A little bit of knowledge can be a dangerous thing and that is certainly true with post-termination restrictions. Courts in the UK take a very restrictive attitude to post-termination restrictions in employment contracts and will only enforce those that they consider protect the legitimate interests of the business. If a covenant goes further than that, unless it can delete the offending section, a Court will not enforce it. Drafting enforceable covenants is a bespoke exercise: what a business’ legitimate interests are will depend on the sector, business and the employee’s role in question. So while many businesses think that they are covered by a standard agreement that they downloaded from the internet, often those agreements are not worth the paper that they are written on. It is only after an employee has left and breached them that a restriction will be tested. If they don’t work, by then it will be too late to protect the business.
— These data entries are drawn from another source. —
Compound; Space group; Case; Method; Remark; Result
copper; Fm-3m; interstitial O atom (O_i), O absorbed from O2 gas into its preferred site, coordinated to 6 Cu; PBEsol on rescaled r2SCAN geometries; the same calculation in r2SCAN missed its lab check on heats of solution; "solution energy without ZPE correction 0.24 eV; zero-point-corrected dissolution energy (zero-point term from r²SCAN) 0.27 eV"
alpha-quartz silicon dioxide; -; Si self-interstitial (Si_i), total magnetic moment 0 μB for q = +2 and 1 μB for q = +1, metastable configuration at q = +2; HSE06 hybrid DFT; -; "generalised configuration coordinate offset ΔQ between the +2 and +1 charge states 7.72 amu^½ Å; maximum displacement of any atom between the q = +2 and q = +1 geometries 0.80 Å"
Al; Fm-3m; randomly placed interstitial O atoms, 2.9 per 100 lattice sites; DFT (PBEsol); -; g(EF), electronic density of states per atom at the Fermi level 0.39 states/(eV atom)
H at an interstitial site in amorphous In-Ga-Zn oxide (In:Ga:Zn = 3:1:2 at. ratio); -; sample average; r2SCAN + transition-state theory; "a learned potential made the glass; the activation energy is too high, to judge by measurements"; diffusion activation energy of the defect (charge state +1, 100–400 °C) 1.21 eV
free-standing (110) slab of polar orthorhombic (Pca21) Hf0.5Zr0.5O2 with 8 cation layers; -; polar direction c, Hf/Zr/Hf/Zr plane sequence, each surface loses 1 O and gains as many NH per 37 Å² cell; r2SCAN+rVV10; not checked against measurements; "average Bader charge per cation in cation layer 1 from each surface, both sides averaged 2.56 e; average Bader charge per cation in cation layer 2 from each surface, both sides averaged 2.64 e; average Bader charge per cation in cation layer 3 from each surface, both sides averaged 2.67 e; average Bader charge per cation in cation layer 4 from each surface, both sides averaged 2.67 e"
2H-molybdenum(IV) sulfide; P6_3/mmc; substitutional Pd impurity at the Mo site (PdMo), under the most favourable growth conditions for the dopant, Δμ_Pd = -0.85 eV and Δμ_Mo = -2.79 eV relative to the elemental phases; r2SCAN+rVV10 with HSE06 band edges; not checked against measurements; "ΔEf(q = +1) with the Fermi energy at the VBM 3.09 eV; ΔEf(q = 0) with the Fermi energy at the VBM 3.23 eV"
Mo self-diffusion along the Σ5 (310)[001] symmetric tilt grain boundary in bcc Mo; -; -; RPBE; the same calculation in r2SCAN missed its lab check; "diffusion activation energy along [001], including any defect formation 2.05 eV; diffusion activation energy along [1-30], including any defect formation 2.90 eV; activation energy in the easiest direction minus the bulk value -1.90 eV"
gas-phase reaction WCl2(NH2)4 → WCl(NH2)4 + Cl; -; -; PBE0-D3(BJ); -; "reactant W-Cl distance to the leaving group 2.405 Å; Σ(Wiberg-Mayer bond orders) to the leaving ligand 0.65; relaxed force constant (1/compliance constant) of the scissile bond 135 N/m; sum of Bader atomic charges over the leaving ligand in the reactant -0.62 e; vertical bond dissociation energy, electronic energy only 394 kJ mol⁻¹"
the first intermediate in the aqueous cleavage of the Si-N bond of Si(OH)3-NHSi(OH)3 (a cluster model of silicon nitride) by OH⁻; -; "3 further explicit waters, etchant at 1 mol/L, associative path; at this point: adduct"; ωB97M-V/SMD//B3LYP-D4; -; "bond order (Wiberg) of the Si–N linkage to the departing fragment 0.71; intrinsic atomic orbital partial charge on the central silicon atom 1.82 e; intrinsic atomic orbital (IAO) charge of the departing nitrogen -1.21 e"
Fe(110); -; -; RPBE; -; E_vac − EF 4.62 eV
copper dialuminide; I4/mcm; freestanding (101) thin film (t = 1.12 nm), 18-atomic-layer slab, Al-terminated on both sides, unrelaxed spacing of 0.34 Å to the subsurface Cu layer; r2SCAN meta-GGA; "not checked against measurements; partly reconstructed from the ideal cut"; "E − E_bulk per atom at 0 K 0.195 eV per atom; effective surface energy γ_eff at 0 K (excess energy per nominal area) 1.22 J m-2"
Si dangling bond backed by two O and one Si near the SiO2/Si(110) interface; -; 1.4 Å into the amorphous SiO2 from interface 1, total charge +1, reaction: Si-H + H in a bond of the channel → bare Si + H2; HISS; "one path at one site in one model; the same calculation in HSE06 missed its lab check"; "relative energy of the initial configuration (zero: isolated neutral dangling bond + gaseous H2 + hole at the top of the Si valence band) -1.12 eV; relative energy of the transition state (zero: isolated neutral dangling bond + gaseous H2 + hole at the top of the Si valence band) 0.52 eV; energy of the final state with respect to the bare neutral dangling bond, a free H2 molecule and a hole at the silicon valence band maximum -0.86 eV"
IrCl3(ad) + SiCl3(ad) → IrCl2(ad) + SiCl4(ad) on IrSi(011) (Si termination, b < a < c); -; -; optB88-vdW//rev-vdW-DF2; "the same calculation in rev-vdW-DF2 missed its lab check; a bond is so stretched that an adsorbate may be little more than its pieces; the barrier may be far too high, as the path may not begin at the reactant's lowest pose; the path may not begin at the reactant's pose; further bonds break past the saddle"; reaction barrier referenced to the separately adsorbed reactants 1.41 eV
cubic boron arsenide; -; substitutional P impurity at the B site (PB); r2SCAN with HSE06 band edges; -; "(2+/+) double donor level above the valence band 0.90 eV; (2+/+) double donor level below the conduction band 0.93 eV; (+/0) donor level above the valence band 1.36 eV; (+/0) donor level below the conduction band 0.47 eV"
AlCl3 adsorbate on the clean (111) surface of rhodium; -; intact molecule, surface coverage 1.01 nm^-2; vdW-DF2; at best metastable, as a reacted form is lower in r2SCAN+rVV10; shortest bond from adsorbate Al to surface Rh 2.48 Å
the gas-phase dissociative electron attachment e⁻ + InCl(NMe3) → In(NMe3)⁻ + Cl; -; -; r2SCAN-D4//ωB97X-D3(BJ); not checked against measurements; thermochemical reaction threshold ΔE(0 K) 4.39 eV
atomic F adsorbed on bare β-Ga2O3(010); -; coverage 0.73 per nm²; r2SCAN+rVV10; "the gap nearly closes, so it's sensitive to the cell and method; the surface is metastable, as it has a lower form"; "non-local dispersion part of the adsorption energy -0.05 eV; change in zero-point energy upon adsorption 0.06 eV; highest harmonic wavenumber of the adsorbate 432 cm⁻¹"
the gas-phase dissociative electron attachment e⁻ + AlMe2(OAc) → AlMe(OAc) + CH3⁻; -; -; CCSD(T)//ωB97X-D3(BJ); not checked against measurements; thermochemical reaction threshold ΔE(0 K) 3.65 eV
the gas-phase dissociative electron attachment e⁻ + AsHF2 → AsHF + F⁻; -; -; r2SCAN-D4//ωB97X-D3(BJ); not checked against measurements; thermochemical reaction threshold ΔE(0 K) 1.30 eV
scandium trialuminide; Pm-3m; V_Sc–He complex; r2SCAN meta-GGA; not checked against measurements; "log10 of the vacancy-to-host-atom ratio at which half of the helium is trapped at 100 °C -31.8; log10 of the vacancy-to-host-atom ratio at which half of the helium is trapped at 400 °C -18.0; log10 of the vacancy-to-host-atom ratio at which half of the helium is trapped at 800 °C -11.7"
amorphous HfO2 film surface with an areal OH density of 6.7/nm²; -; acetic acid adsorbed, cell footprint 1.19 nm², gas pressure set to 10 Pa; transition-state theory on rev-vdW-DF2//r2SCAN+rVV10; "not checked against measurements; one patch of a glass that a learned potential made"; log₁₀ of the equilibrium fractional surface coverage of the undissociated molecule at 250 °C, reactions excluded -2.8
gas-phase dissociative ionization e⁻ + IrCp(CO)(CNMe) → Ir(CO)(CNMe) + Cp⁺ + 2 e⁻; -; CNMe: methyl isocyanide; B2GP-PLYP-D3(BJ)//ωB97X-D3(BJ); not checked against measurements; thermochemical reaction threshold ΔE(0 K) 12.29 eV
aqueous conversion of [NbO(H2PO4)(OH)2(H2O)2] (distorted octahedral, singlet, ligand bound by 1 phosphoryl O, protonated at phosphoryl O ×2) to [NbO(H2PO4)(OH)2(H2O)] (octahedral, singlet, ligand bound by 2 phosphoryl O, protonated at phosphoryl O ×2); -; "balanced by liquid water; ligand, in any protonation state: phosphate"; PBE0-D3(BJ)/SMD//B3LYP-D4 with no outer waters; not checked against measurements; ΔG° at 25 °C 13.4 kJ mol⁻¹
Al-terminated θ-CuAl2(110) under a thin melt-quenched SiO2 layer deposited with about 4 extra O atoms per nm²; -; layer of 43 atoms per nm², mean of 2 samples, cut with its top layer 1.35 Å above the next (Al) layer, termination variant 1, 163 Å² surface cell; r2SCAN meta-GGA; a learned potential made the layer; "mean Al-O nearest-neighbour distance for bonds between added atoms and the substrate 1.85 Å; mean Al-Si nearest-neighbour distance for bonds between added atoms and the substrate 2.65 Å"
Ti(NH3)I(ads) → Ti(NH2)I(ads) + H(ads) on TiN(100) with mixed N/Ti termination; -; -; r2SCAN+rVV10//rev-vdW-DF2; the same calculation in rev-vdW-DF2 missed its lab check; forward activation barrier from the adsorbed reactant 0.54 eV
gas-phase dissociative ionization e⁻ + BCl2(OPh) → BCl2 + OPh⁺ + 2 e⁻; -; -; r2SCAN-D4//ωB97X-D3(BJ); not checked against measurements; thermochemical reaction threshold ΔE(0 K) 13.34 eV
bare Ru(0001); -; "Cl atom (in Cl4Mo; bonded to Mo, and to 2 Ru of the surface; one of 2 alike) of the adsorbed product of the step MoCl5 → MoCl4* + Cl*, coverage 0.99 per nm²"; r2SCAN ΔSCF on r2SCAN+rVV10 geometries; "its lab check passed, but had no case like this; the product may have lower forms"; Cl 2p3/2 core-level binding energy relative to EF (calibrated against one experimental peak) 199.01 eV
amorphous HfO2 on amorphous In3GaZn2O8; -; "Hf atom (bonded to 6 O at 1.98 to 2.51 Å; 2.5 Å from the defect's centre; 2.5 Å into the amorphous HfO2 from the interface) at interstitial H (charge +1; 0.2 Å into the amorphous HfO2 from the interface) in a stack"; HSE06 hybrid DFT; one small model of the interface; ground-state IAO charge of Hf 1.61 e
gas-phase reaction ZnMe2(NH3) → ZnMe2 + NH3; -; -; a collision-limit estimate on ωB97M(2)//PBE0-D3(BJ); not checked against measurements; "common logarithm of an upper bound on the high-pressure-limit rate constant in s⁻¹ at 200 °C 12.3; common logarithm of an upper bound on the high-pressure-limit rate constant in s⁻¹ at 300 °C 12.8; common logarithm of an upper bound on the high-pressure-limit rate constant in s⁻¹ at 400 °C 13.1"
gaseous Sn(OMe)⁻; -; triplet, anion of: methoxotin; ωB97X-D3(BJ); -; "zero-point vibrational energy 1.086 eV; lowest harmonic vibrational wavenumber 92 cm⁻¹; highest vibrational frequency in the harmonic approximation 2964 cm⁻¹"
(010) 180° domain wall in orthorhombic Pca21 Hf0.500Zr0.500O2; -; Pbca-type wall with reversal of the tetragonal pattern, polar layer facing polar layer, one random supercell of 168 sites; HSE06 on r2SCAN+rVV10 geometries; not checked against measurements; "domain wall energy per unit area -3 mJ/m²; mean barrier for the wall to move one step, held flat (with oxygen crossing the cation plane) 268 mJ/m²"
SiGe (F-43m) at a substitutional Pb doping level of 7.3×10²⁰ cm⁻³ (Ge-site dopant fraction x = 3.12%); -; long-range-ordered alloy, periodic impurities in the neutral charge state, lattice vectors from r2SCAN before doping, defect point group -43m; r2SCAN meta-GGA; not checked against measurements; "mean bond distance between the lead atom and its first neighbours 2.572 Å; distance of Pb from the ideal lattice position 0.00 Å; ⟨dNN⟩ of the replaced atom in the pure host 2.402 Å"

If an employee has access to valuable information or clients, it is worth making sure the business is protected with bespoke, enforceable post-termination restrictions. Another approach that smaller businesses could explore is whether to offer their staff a small equity stake in their business. Courts can be more generous in their approach to post-termination restrictions contained in shareholders agreements, for example.
3. Interns – Many new businesses will rely on the input and assistance of unpaid interns. The concept of an intern is relatively new to UK law. As a result, it fits in quite badly with what is already a messy area of law. There are three categories of staff:
- employees, who benefit from all employment law protections, including the right after two years’ service, not to be unfairly dismissed;
- workers, who benefit from the right not to be discriminated against, holiday pay and the national minimum wage; and
- everyone else, who do not have much in the way of employment law protections as they are traditionally viewed as being in business on their own account.
It is not always easy, even for employment lawyers, to determine where staff fall between these categories. Interns are no exception. If interns fall into this latter category, they will not qualify for the national minimum wage. However, the legal ambiguity means that it is open to interns to argue that they are in fact workers, or even employees, which could leave the business exposed to a claim for unpaid wages or holiday pay.
To be a worker, an intern must work under a contract to provide services. This means that there needs to be a legal agreement in place (which can be written or oral) and that the intern must receive ‘consideration’ for their work. Interns’ working arrangements are more likely to fall into the latter category if employers do the following:
- Softening the language – Softening the wording of an internship arrangement can be helpful to suggest that there is no contract in place. For example, ‘we would be grateful if you could start around 9 am’ or ‘if you do not want to carry on with this internship, try and let us know a week or two in advance’.
- Being careful about payments/benefits offered – ‘consideration’ can be any form of payment or benefit in kind for work. Refunding genuinely incurred expenses should fall outside of this but offering interns flat expense fees or the opportunity of a job at the end of an internship could qualify as consideration and mean that they qualify as workers.
Employment law should not be the focus of start ups but it can be an expensive and unnecessary distraction at a time when a business can least afford it. The right employment law protections from the start will help insure against future disputes with current and former staff.